Exercise objective: Report how many lines contain the word "polycrystal" in the listing that follows. Give nothing besides the number.

The input:
Reported measurements

| formula | Curie temperature [K], measured |
|---|---|
| PrFeSi2 (Cmcm, of the Pr moments, for Pr) | 26 |
| Ce5CuPb3 (P63/mcm, by magnetic susceptibility, on a polycrystal) | 46 |
| Y2Ni7 (R-3m, roughly, by magnetometry, on a polycrystal) | 53 |
| Fe3O4 (Fd-3m) | 858 |
| Gd5Si4 (Pnma) | 335 |
| ErGa (Cmcm) | 30 |
| Al2Ho (Fd-3m, by SQUID magnetometry, on a single crystal) | 31.5 |
| SmSiRu (P4/nmm, of the Sm moments, by magnetic measurements, for Sm) | 65 |
| MnNiSb (F-43m, roughly) | 730 |
| Gd3CoNi (C2/m, of the Gd moments, by magnetisation measurements, on a polycrystal, for Gd) | 176 |
| KCr4O8 (I4/m) | 180 |
| MnSb (P63/mmc, on a polycrystal) | 587 |
| TbZn (Pm-3m, by electrical resistivity, on a single crystal) | 200 |
| Eu2SiN3 (Cmce, by magnetisation measurements) | 24 |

Task result: 4